Dylan toured with The Band the following year (’74), and if you want to hear a Rock ’n’ Roll drummer who plays the music the way it should be played, listen to Levon Helm on those recordings. No gratuitous, narcissistic, immature, amusical showing off. Rather, tasteful adult accompaniment played by a mature musician. Though Jagger sang "It’s the singer, not the song", that it not correct. It IS the song; the best musicians know that, and play accordingly---in service to the song, for the greater good of the music.
Of course, playing Led Zeppelin "songs" (;-) is an entirely different proposition that playing Dylan songs. There is no way Helm could have played in LZ, or Bonham in The Band. The fact that Bonham’s playing is essential to LZ, that it is in fact representative of everything they were about, says it all. If you know what I mean.

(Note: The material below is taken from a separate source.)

Computed values

Within PET-OMat-S (machine-learned potential), NbMnSi (P-62m) is found to have an average volume per atom of 14.0 Å³/atom. Experiment gives NbMnSi (P-62m) a volume of 14.07 Å³/atom (diffraction). rocksalt NaH was studied in DFT-HSE06, where its computed band-gap energy equals 4.87 eV. LiPF6 (R-3) was studied in DFT-PBE, where its computed smallest direct gap equals 7.619 eV. Within DFT-r2SCAN, ZrTiSi4 (F222) is found to have a D(E) averaged from about 0.2 eV below to about 0.2 eV above EF of 0.324 states/eV per atom. rutile ZnF2 was studied in HSE06@PBE, where its computed smallest direct gap equals 6.093 eV. Experimentally, ZnF2 (P42/mnm) has a band gap of 7.0 eV. rock-salt SiC (Fm-3m) was studied in DFT-PBE, where its average volume per atom equals 8.4 Å³/atom. As measured, SiC (R3m) has a volume of 10.33 Å³/atom (diffraction). Within DFT-r2SCAN, PbSn4S2Te3 (I4mm) is found to have an average volume per atom of 30.5 Å³/atom. LuBiAl2O6 (R3) was studied in DFT-PBE, where its formation energy per atom equals -2.64 eV atom⁻¹. wolframite-type ScTaO4 was studied in r²SCANh, where its computed smallest direct gap equals 5.528 eV. 15R-ZnS (R3m) was studied in DFT-PBE, where its E − E(P63mc) equals -0.31 meV/atom. Zn3In2O6 (P3m1) was studied in PBE+D3 (remark: doubtful: it includes the strain energy of another functional's geometry), where its formation energy per atom equals -1.46 eV atom⁻¹. PtPd2NiSi4 (Pm) was studied in PET-OMat-S (machine-learned potential), where its average volume per atom equals 14.4 Å³/atom. TaWS4 (P-6m2) (in the unit cell of TaWSe4) was studied in LDA+SOC, where its D(E) averaged from about 0.2 eV below to about 0.2 eV above EF equals 0.407 states/eV per atom. InGa3S4 (P3m1) was studied in PBE+D3(BJ), where its direction-averaged hole mass mh (harmonic mean) equals 0.370 m₀. Within DFT-PBEsol, Y3AlO6 (Cm) ((001) plane strained biaxially by -2.4%) (remark: doubtful) is found to have a direction-averaged hole mass mh (harmonic mean) of 3.362 m₀. MgZrO3 (Cm) was studied in HSE06@PBE, where its computed band-gap energy equals 4.94 eV. Within DFT-PBEsol, Sn3PtS7Se (R3m) ([0001] axis strained uniaxially by +1%) (remark: doubtful) is found to have an orientationally averaged electronic relative permittivity εr,∞ of 8.275 and a n∞ (orientational average) of 2.877. Within DFT (LDA), CdZnSeTe (Pmm2) (under biaxial strain of +2% in the (001) plane, other dimensions fixed) is found to have a lowest optical phonon frequency at Γ (imaginary shown as negative) of 51.20 cm^-1. Within PET-OMat-S (machine-learned potential), YScInN3 (Cm) is found to have an average volume per atom of 13.2 Å³/atom. Within RPBE, zincblende InP (F-43m) ((001) plane strained biaxially by +1.5%) is found to have a lowest optical phonon frequency at Γ (imaginary shown as negative) of 267.4 cm^-1. Within DFT (LDA), a nanosheet of GePH6F is found to have a direction-averaged hole mass mh (harmonic mean) of 3.541 m₀. Within GW (G0W0@PBE), cubic BaTiO3 (Pm-3m) is found to have a computed band-gap energy of 3.02 eV. As measured, it has a band gap of 3.41 eV (thermal gap from high-temperature equilibrium conductivity (above 600 C), conductivity minimum vs PO2). A nanosheet of MoSnSe4 was studied in DFT-PBEsol, where its average distance from each atom to its closest neighbor equals 2.555 Å, its vertical distance between the top and bottom atoms equals 3.130 Å, its unit-cell parameter a equals 3.446 Å, its unit-cell parameter b equals 6.829 Å and its Mo-site bond length averaged over the 6 nearest neighbours equals 2.533 Å. Within r²SCAN+D3(BJ)-ATM, NbV2O6 (P-3m1) (in the unit cell of NbZr2O6) is found to have a spin polarisation in the vicinity of the Fermi level of 100 % and a largest local magnetic moment (spin contribution) of 1.350 μB.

My High School bandmates and myself loved The Yardbirds. The first three albums, that is. That band (and a few others) became the model for how to play. First with Eric Clapton's playing setting the tone, then Jeff Beck's. When the fourth album (Little Games) came out, we said to each other "WTF happened?!". It was TERRIBLE. I assume you know Jimmy Page was the lead guitarist on album four. He shortly thereafter formed LZ.
When Eric Clapton said, in The Last Waltz, that "Music had been going in the wrong direction for a long time. When I heard Music From Big Pink, I thought, well, someone has finally gone and done it right", it is exactly and precisely Led Zeppelin, and Bonham's playing, that he is calling "wrong". Of course, that's just Clapton's opinion; you are entitled to your own.